SEAD: A simple and efficient adaptive data dissemination protocol in vehicular ad-hoc networks

Vehicular ad-hoc network (VANET) is becoming a promising technology for improving the efficiency and the safety of intelligent transportation systems by deploying a wide variety of applications. Smart vehicles are expected to continuously exchange a huge amount of data either through safety or non-safety messages dedicated for road safety or infotainment and passenger comfort applications, respectively. One of the main challenges posed by the study of VANET is the data dissemination design by which messages have to be efficiently disseminated in a high vehicular speed, intermittent connectivity, and highly dynamic topology.
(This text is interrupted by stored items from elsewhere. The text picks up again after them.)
First-principles data

1. C26H18Br2N2Ni (P-1): r2SCAN + SOC SOC-induced valence-band spin splitting 0.00 meV, valence-band spin-splitting constant 0.00 eV Å, spin-splitting energy ΔE (CB) 0.00 meV, spin-splitting parameter α of the conduction band 0.00 eV Å
2. tetragonal ZrTi2Rh (P4/mmm, No. 123): DFT (r2SCAN) second-order elastic constant C11 175 GPa, second-order elastic constant C12 142 GPa, second-order elastic constant C13 101 GPa, second-order elastic constant C33 177 GPa, second-order elastic constant C44 75.3 GPa, second-order elastic constant C66 45.0 GPa
3. Rb2SrOs2O7 (I4/mmm): r2SCAN shifted to the HSE06 gap n(0) 2.52, high-frequency dielectric constant 6.36, optical constant n at 589 nm 2.95, Δn (long-wavelength limit) 0.214, Δn(589 nm) 0.489, optical absorption edge at 1 μm⁻¹ (direct transitions only) 2.46 eV
4. In2TiF6 (P-3m1): r2SCAN+U nearest-neighbour Ti–F distance 1.88 angstrom, nearest-neighbour In–F distance 2.69 angstrom
5. Co5Ir4 (I4/mmm): DFT (r2SCAN) V/N 12.5 Å³/atom
6. La2CoSi (R3m): r2SCAN+rVV10 calculated band gap 0.00 eV
7. monoclinic La2Ni7Al3 (P2/m, No. 10): DFT (r2SCAN) mean Bader charge on lanthanum atoms 1.39 e, mean Bader charge on nickel atoms -0.94 e, mean Bader charge on aluminum atoms 1.26 e
8. rhombohedral Mg2AlVO6 (R3, No. 146): r2SCAN shifted to the HSE06 gap n(0) 2.19, high-frequency dielectric constant 4.78, optical constant n at 589 nm 2.31, Δn (long-wavelength limit) 0.042, Δn(589 nm) 0.050, Abbe number V_d 12
9. monoclinic Ag5GaSn (C2/c, No. 15): DFT (r2SCAN) DOS at E_F with SOC 0.28 per eV per atom
10. monoclinic Co4Ni2Ir3 (C2/m, No. 12): DFT (r2SCAN) Co spin moment magnitude (with SOC) 2.02 μ_B, Ni spin moment magnitude (with SOC) 0.72 μ_B, Ir spin moment magnitude (with SOC) 0.41 μ_B, total spin magnetization with SOC 10.12 μB per formula unit
11. cubic Cu2P (Fm-3m, No. 225): DFT (r2SCAN) colour parameter L* 69, CIELAB a* 52, CIELAB b* 36, CIELAB chroma 63
12. monoclinic Cs2SiH4F2 (C2/m, No. 12): r2SCAN shifted to the HSE06 gap optical absorption edge at 1 μm⁻¹ (direct transitions only) 4.91 eV, calculated absorption edge offset above E_g 0.46 eV, optical absorption edge at 10 μm⁻¹ (direct transitions only) 5.65 eV, direct optical absorption coefficient α at λ = 589 nm 0.00 per μm, ideal solar conversion efficiency of a 0.5 micron thick PV cell without phonon-assisted absorption 0.0 %
13. NiAuZn2 (I4/mmm): DFT (r2SCAN) reflectivity at 450 nm 54 %, reflectivity at 550 nm 48 %, reflectivity at 633 nm 56 %, reflectivity at 650 nm 57 %
14. RbKCoBr4 (P21/m): hybrid DFT (HSE06) calculated lowest direct bandgap 4.30 eV
15. tetragonal La2CuAgAs2O2 (P-4m2, No. 115): DFT (r2SCAN) La 5d PDOS at E_F (states/eV/La atom) 0.13, La 4f PDOS at E_F (states/eV/La atom) 0.056, Cu 3d PDOS at E_F (states/eV/Cu atom) 0.44, Ag 4d PDOS at E_F (states/eV/Ag atom) 0.30, As 4s PDOS at E_F (states/eV/As atom) 0.018, As 4p PDOS at E_F (states/eV/As atom) 1.22
16. rhombohedral CaRh2IrGa4 (R-3m, No. 166): DFT (r2SCAN) nearest-neighbour Rh–Ga distance 2.54 angstrom, nearest-neighbour Ir–Ga distance 2.57 angstrom, nearest-neighbour Ca–Ga distance 3.06 angstrom
17. tetragonal Fe2RhPt (P4/mmm, No. 123): DFT (r2SCAN) mean Bader charge on iron atoms 0.75 e, mean Bader charge on rhodium atoms -0.51 e, mean Bader charge on platinum atoms -1.00 e
18. rhombohedral Ti4Co3 (R-3, No. 148): DFT (r2SCAN) shear modulus μ 74.1 GPa, Young modulus 188 GPa, Poisson's ratio 0.27, density 6.30 g/cm³, bulk modulus B 136 GPa, elastic anisotropy (universal index) 0.02
19. monoclinic ordered CdSiAs0.5P1.5 (C2, No. 5): DFT (r2SCAN) Pugh's ductility index (B/G) 1.96, speed of sound (longitudinal) 5.59 km/s, transverse sound velocity 3.08 km/s, v_m 3.43 km/s, T_Debye 365 K, minimum lattice thermal conductivity κ_min 0.84 W/(m·K)
20. monoclinic PbGdAgTe3 (P2_1/m, No. 11): r2SCAN+rVV10 average atomic basin volume of silver from Bader analysis 20.8 Å3, average atomic basin volume of lead from Bader analysis 27.0 Å3, average atomic basin volume of gadolinium from Bader analysis 18.6 Å3, average atomic basin volume of tellurium from Bader analysis 39.9 Å3
21. triclinic NiP2O7 (P-1, No. 2): r2SCAN+U shifted to the HSE06 gap n(0) 2.27, high-frequency dielectric constant 5.15, optical constant n at 589 nm 1.61, Δn (long-wavelength limit) 0.988, Δn(589 nm) 0.391, optical absorption edge at 1 μm⁻¹ (direct transitions only) 1.14 eV
22. orthorhombic Ag2ZnI4 (silver tetraiodozincate) (Pmn2_1, No. 31): r2SCAN+rVV10 4d-projected electron count per Ag site in the occupied bands 9.9, Ag 4d-band center vs. VBM (occupied states) -2.85 eV, 3d-projected electron count per Zn site in the occupied bands 10, Zn 3d-band center vs. VBM (occupied states) -6.67 eV, 5p-projected electron count per I site in the occupied bands 5.5, I 5p-band center vs. VBM (occupied states) -2.22 eV
23. monoclinic Y3ScS6 (P2_1/m, No. 11): DFT (r2SCAN) electronic band gap at the r2SCAN level without SOC 1.33 eV
24. MgMnFeO4 (P4122): r2SCAN+U in-plane (ab) hole effective mass 12 m0, hole eff. mass (c direction) 7.4 m0
25. rhombohedral Na2SrSnS4 (R3c, No. 161): r2SCAN + SOC SOC-induced valence-band spin splitting 0.00 meV, spin-splitting energy ΔE (CB) 0.00 meV
26. tetragonal MgZr2Rh5B2 (P4/mbm, No. 127): DFT (r2SCAN) zz component of the Mg electric-field-gradient tensor in its principal axis system 0.34 ×10²¹ V/m², η of the EFG at Mg 0.00, Mg quadrupolar coupling magnitude 1.63 MHz, position of the highest-frequency peak in the magnesium NQR spectrum 0.488 MHz, zz component of the Zr electric-field-gradient tensor in its principal axis system -3.27 ×10²¹ V/m², η of the EFG at Zr 0.76
27. monoclinic Sr3Pd4Sn7 (C2/m, No. 12): DFT (r2SCAN) V/N 24.1 Å³/atom
28. monoclinic RbSrCdCl5 (C2/c, No. 15): r2SCAN+rVV10 V/N 32.9 Å³/atom
29. tetragonal FeRh12Pt3 (P4/mmm, No. 123): DFT (r2SCAN) total magnetic moment per atom 0.20 μ_B/atom
30. orthorhombic ordered Mg0.5Cd0.5O (Pmmn, No. 59): DFT (r2SCAN) m_e*[001] 0.24 m0, m_e* along b 0.27 m0, effective electron mass in the a direction 0.30 m0
31. orthorhombic AuScSnS3 (Cmcm, No. 63): DFT (r2SCAN) E_hull 39 meV per atom, cohesive energy 4.34 eV atom⁻¹, density 5.64 g/cm³, DFT+SOC formation energy -1.074 eV atom⁻¹
32. Hf4RhCu3 (Pmmm): DFT (r2SCAN) density of states at the Fermi energy 0.84 per eV per atom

Crystal	Space group	Case	Method	Remark	Result	observed
Hf2TlC	P63/mmc	-	r²SCAN	-	B$_0$ 138 GPa	-
La$_3$AsS$_3$	P2$_1$3, No. 198	-	r²SCAN	-	density 5.59 g/cm^3; signed distance to the hull of all other phases (positive above) 1 meV/atom; cohesive energy per atom 5.68 eV atom⁻¹	-
Ba$_{24}$Hf$_5$VO$_{36}$	P$\bar{1}$, No. 2	-	HSE	-	calculated band-gap energy 3.00 eV	-
Ba$_{15}$PbCu$_{32}$O$_{32}$	I$\bar{4}$m2, No. 119	-	HSE	-	enthalpy of formation -1.37 eV atom⁻¹	-
(001) W$_3$Al$_2$GeSi$_3$ surface	C2, No. 5	-	r²SCAN	-	vacuum work function 4.35 eV	-
SrMnO$_2$I	Cmcm, No. 63	-	a search for hops corrected in HSE06 (with a learned potential, which alone relaxed some or all structures)	here with no correction for the supercell's size	V_O hopping barrier E$_{mig}$ for the easiest percolating pathway at the HSE06 level 1.55 eV	-
(110) CsCl-type ruthenium monosilicide surface	Pm$\bar{3}$m, No. 221	-	PET-MAD	-	MLIP molecular adsorption energy of H$_2$ (MLIP-relaxed structures) -0.47 eV	-
HfTe$_2$ (hafnium(IV) telluride)	Fd$\bar{3}$m, No. 227	-	r²SCAN	-	magnetic moment 0.00 Bohr magnetons per atom	-
CaNbN2	R-3m	-	GGA-PBEsol	-	magnetic moment 0.00 Bohr magnetons per atom	-
Ag$_2$CdSiTeSe$_3$	P1, No. 1	-	HSE	-	calculated minimum direct band gap 1.76 eV; calculated band gap including spin-orbit coupling 1.63 eV	-
L12 Mg$_3$In	Pm$\bar{3}$m, No. 221	-	derived from VASP (r²SCAN), and from the RPA on the lowest face (on RPBE's orbitals, with r²SCAN's relaxation)	-	Gb/γ$_s$ with b the interatomic spacing and γ$_s$ from the RPA 10.9	-
BiAsO$_4$ (bismuth orthoarsenate)	I4$_1$/a, No. 88	-	the study of doping limits (r²SCAN+rVV10, against HSE06's band edges)	-	n-type doping limit below the CBM 0.92 eV; lowest Fermi level attainable by p-type doping, referenced to the VBM 1.07 eV	-
(105) Y$_5$Sb$_4$Se surface	Immm, No. 71	-	RPBE	on (105), next to Sb and Y	dissociative adsorption barrier of gas-phase N$_2$ (RPBE) 2.90 eV; RPBE dissociative adsorption energy of N$_2$ (adjacent fragments) 0.91 eV	-
Ta$_8$Pd$_{40}$Au$_{16}$N	P4mm, No. 99	no spin	r²SCAN	-	enthalpy of formation -0.28 eV atom⁻¹	-
cubic barium titanium oxide	-	no spin	r²SCAN	-	atomic volume 12.7 A^3/atom	BaTiO3 (Pm-3m): volume 13.14 Å³/atom (298 K, diffraction)
MgZr$_3$C$_2$	P6$_3$/mmc, No. 194	-	r²SCAN	-	B$_0$ 114 GPa	-
(100) Mg$_4$TeSe$_2$S surface	Pmn2$_1$, No. 31	-	r²SCAN	-	surface energy σ 0.49 J/m^2	-
(103) tetragonal inverse spinel magnesium orthostannate surface	-	-	r²SCAN	may be polar	surface energy σ 1.73 J/m^2	-
Fe$_4$GeAs$_3$	Pm, No. 6	-	r²SCAN	-	density 7.74 g/cm^3; signed distance to the hull of all other phases (positive above) 59 meV/atom; cohesive energy per atom 3.94 eV atom⁻¹; DOS at the Fermi level 0.49 per eV per atom	-
Mn2Cr3O12	P21/c	-	r²SCAN+U	-	maximum local magnetic moment 3.23 Bohr magnetons; magnetisation μ$_{0M}$ 0.00 T; energy change from FM to the most stable non-FM ordering -4 meV per magnetic atom	-
Cu2CdSiSeS3	Cm	-	r²SCAN+rVV10	-	area fraction of the dominant facet family in the Wulff shape 25 %	-
GdSbTe$_3$	R3m, No. 160	-	HSE	-	calculated band-gap energy 1.10 eV	-
HfGeTe	P4/nmm	-	r²SCAN	-	modulus of rigidity 33 GPa; Young modulus 78 GPa	-
alpha-P4S4	C2/c	-	r²SCAN+rVV10	-	magnetic moment 0.00 Bohr magnetons per atom	-
ordered Cd$_{0.25}$Zn$_{0.75}$Te	R3m, No. 160	-	r²SCAN+rVV10	-	magnetic moment 0.00 Bohr magnetons per atom	-
Hf$_2$TiC$_3$	P$\bar{3}$m1, No. 164	Cl in an interstitial position	r²SCAN	-	change in total cell magnetisation on addition of one chlorine atom 0.00 Bohr magnetons	-
(101) AgMgInSe$_3$ surface	C222$_1$, No. 20	-	r²SCAN+rVV10	-	surface energy σ 0.52 J/m^2	-
Y$_3$BiO$_6$	R$\bar{3}$, No. 148	Pd substitutional on Y	r²SCAN, against HSE06's band edges	-	donor ionisation energy (E$_C$ − E$_D$) 2.73 eV	-
CaMgZnN2	P3m1	-	HSE	-	calculated band-gap energy 2.39 eV	CaMgZnN2 (alloy, P-3m1): band gap 2.45 eV (300 K, band-to-band photoluminescence peak)
YAu$_2$Si$_2$	I4/mmm, No. 139	-	GGA-PBEsol	-	modulus of rigidity 50 GPa; Young modulus 132 GPa	-
Ba$_2$As	P$\bar{3}$m1, No. 164	-	r²SCAN	-	density 3.58 g/cm^3; signed distance to the hull of all other phases (positive above) 36 meV/atom; cohesive energy per atom 3.40 eV atom⁻¹; DOS at the Fermi level 0.47 per eV per atom	-
Ag$_2$Ga$_2$TeS$_3$	C2, No. 5	-	HSE06 with spin-orbit coupling	-	difference between the direct and fundamental band gaps (HSE06+SOC) 0.00 eV; HSE06 energy gap without minus with spin-orbit interaction 0.05 eV	-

In particular, broadcast mechanism should guarantee fast and reliable data delivery within a limited wireless bandwidth in order to fit the real time applications’ requirements. In this work, we propose a simple and efficient adaptive data dissemination protocol called “SEAD”. On the one hand, the originality of this work lies in its simplicity and efficiency regardless the application’s type. Simplicity is achieved through a beaconless strategy adopted to take into account the surrounding vehicles’ density. Thanks to a metric locally measured, each vehicle is able to dynamically define an appropriate probability of rebroadcast to mitigate the broadcast storm problem. Efficiency is manifested by reducing excessive retransmitted messages and hence promoting the network capacity and the transmission delay. The simulation results show that the proposed protocol offers very low packet drop ratio and network load while still maintaining a low end-to-end delay and a high packet delivery. On the other hand, SEAD protocol presents a robust data dissemination mechanism which is suitable either for safety applications or for other kinds of application. This mechanism is able to adapt the protocol performance in terms of packet delivery ratio to the application’s requirements.